Jones Lang LaSalle (JLL), a global real estate services company, looked at different streets with prominent real estate all over the country in a recently published study.
The company found that the most expensive streets include globally-renowned thoroughfares that can enhance a firm's brand, prime transit arteries with significant infrastructure advantages, and notes of development and migration that have captured tenant demand. Because of this, many of these locations have been largely immune to challenges faced by the broader office market over the past four years.
California, New York and Florida emerge as the states in the top three of the most expensive streets as of 2024.
The first location is located in the San Francisco Peninsula in California. Sand Hill Road in Menlo Park has an average asking rent of $167.74 per square foot (p.s.f), with the highest rent being $204 p.s.f.
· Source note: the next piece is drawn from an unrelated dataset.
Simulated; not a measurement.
{"formula": "YTi6Sn4", "space_group": "R-3m", "property": "phonon-limited electrical resistivity", "method": {"name": "An attempt at harmonic phonons and their coupling to the electrons by linear response in r²SCAN, without spin–orbit coupling, and then at the Boltzmann equation, whose result our own script scales to the converged plasma energy", "program": "dft", "known_error": "In our tests it gave 0.35 to 1.6 times the measured resistivities of 37 compounds, and typically 0.85 times."}, "notes": ["Spin fluctuations are left out, and if they are strong here they would add to the resistivity.", "The remaining notes are on the crystal's structure and ground state.", "r²SCAN can give a metal moments that are too large, or that the real one lacks, and can choose the wrong order."], "caution": "Some of these results are doubtful; see the notes after them.", "structure": {"cell": {"a": 5.808, "c": 22.867}, "sites": [["Y", "3a", 0, 0, 0], ["Ti", "18h", 0.161, 0.839, 0.4379], ["Sn", "6c", 0, 0, 0.1288], ["Sn", "6c", 0, 0, 0.332]], "relaxed_in": "r²SCAN", "starting_structure": "a calculated one from the Open Quantum Materials Database"}, "values": {"resistivity_300K_microohm_cm": null}, "ground_state": {"method": "r²SCAN", "program": "dft", "energy_above_hull_meV_per_atom": 0, "magnetic_order": "ferromagnetic"}, "notes_on_the_results": {"notes": ["No value is given. The ground state has moments, which a run in PBEsol didn't keep, and this calculation is of the crystal without them.", "The run's numbers follow all the same. They may be far off.", "The DFT code relaxed the crystal again in r²SCAN, where its volume is 1.7% smaller. Linear response gave its harmonic phonons and their coupling to the electrons, on a mesh that stands for a supercell 12 Å wide. The electrons' smearing of 0.4 eV, with which the phonons were calculated, can hide a weak charge-density wave. For the sums over the Fermi surface, the phonons and their coupling were interpolated onto a much denser mesh.", "By the Boltzmann equation, phonons give a perfect crystal 102 μΩ cm at 300 K, as the inverse of its mean conductivity. It is 76.9 in the plane of a and b, and 298 along c.", "Carriers, in r²SCAN: a plasma energy of 2.80 eV, 1.01 states per eV per atom at the Fermi level, and a root mean square speed of 0.24 × 10⁶ m/s. The plasma energy is a root mean square over directions. It is 3.25 in the plane of a and b, and 1.57 along c.", "Scattering: λ = 0.67, and λ_tr = 0.68 with each collision counted by how much it turns the current. Half of λ_tr comes from phonons under 15.3 meV. The lifetime, by Drude's formula, is 6.10 fs.", "In μΩ cm, the resistivity is 1207 λ_tr over the square of the plasma energy in eV, times 0.96 for how fully 300 K excites the phonons, and times 1.02 for the rest: the current favours the states that scatter least, and the bands change within kT of the Fermi level. With only the temperature and the phonons' excitation changed, as in Ziman's formula, it rises by 0.360% per K at 300 K, and falls to 16.8 μΩ cm at 77 K, where that formula errs high. Half of the resistivity at 77 K comes from phonons under 11.3 meV.", "The mean free path, weighted by the current, is 1.68 nm. That is so short that a real crystal's resistivity would begin to saturate, below this value. A square wire 8 nm wide along a, the best of three directions at right angles, would have 88.1 μΩ cm, if its walls scatter every electron diffusely. Wires in other directions may differ: in our two tests on cubic metals, they gave up to 7% more in NiAl, and about twice as much in ReO₃.", "By Drude's formula, the resistivity is scaled from the plasma energy on the Fermi surface's mesh to the converged one. The mean free path isn't scaled, and its change with the mesh isn't given. With an eighth of the points on the mesh for the Fermi surface, the resistivity comes out 1% lower, and the wire's differs by 1%. The full mesh's density of states is within 3% of the converged one. The phonons' own mesh wasn't refined."]}, "run_times": {"this_property": ["r²SCAN single point, 2 runs (11 atoms): 10 s (49 k-points) and 33 s (500 k-points) on 4 vCPUs (Intel Xeon).", "r²SCAN relaxation (11 atoms, 196 k-points, 5 steps): 21 s on 16 vCPUs (Intel Xeon).", "r²SCAN DFPT electron–phonon coupling with its ground state, Boltzmann resistivity and Eliashberg equations (11 atoms, 6×6×6 k-mesh, 2×2×2 q-mesh, 14×14×14 fine k- and q-mesh): 26 min on 60 vCPUs (Intel Xeon).", "Together these used 26 vCPU-hours."]}}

In New York, 34th Street in midtown Manhattan occupies the second place. In this Hudson Yards location, the average asking rent is $162.43 p.s.f, while the highest rent can go as high as $230 p.s.f.
Finalizing the top three is Royal Palm Way in West Palm Beach, Fla., where the average asking rent is around $134 p.s.f., with the highest rent going for about $145 p.s.f.
The top 15 of this study is primarily occupied by major cities in the U.S.
Atlantic Avenue in Boston, for instance, is at the eighth spot, with average asking rent being $89.96 p.s.f. and highest rent being $110 p.s.f. Comparatively, Brickell Avenue in Miami is at the ninth spot, with average asking rent being $86.83 p.s.f. and highest rent being $200 p.s.f. Meanwhile, Knox Street in Uptown Dallas has an average asking rent of $79.25 p.s.f. with the highest rent being $108 p.s.f.
In the case of the prime corridors of South Florida in Miami and West Palm Beach, migration of a large wave of financial services tenants from other gateway markets chasing an extremely limited supply has driven asking rents on Brickell Avenue 65% in the past two years.
Many of the most expensive streets see extremely elevated rents because unique circumstances create limits on new supply, and a robust tenant base remains competitive enough to drive rent growth, the study explains.
Looking ahead, with an impending stoppage of the new supply pipeline and a continued migration of tenants to higher-quality spaces and stronger locations, the report argues, office assets in prime streets in the U.S. are well-positioned to weather the remaining stages of the recovery.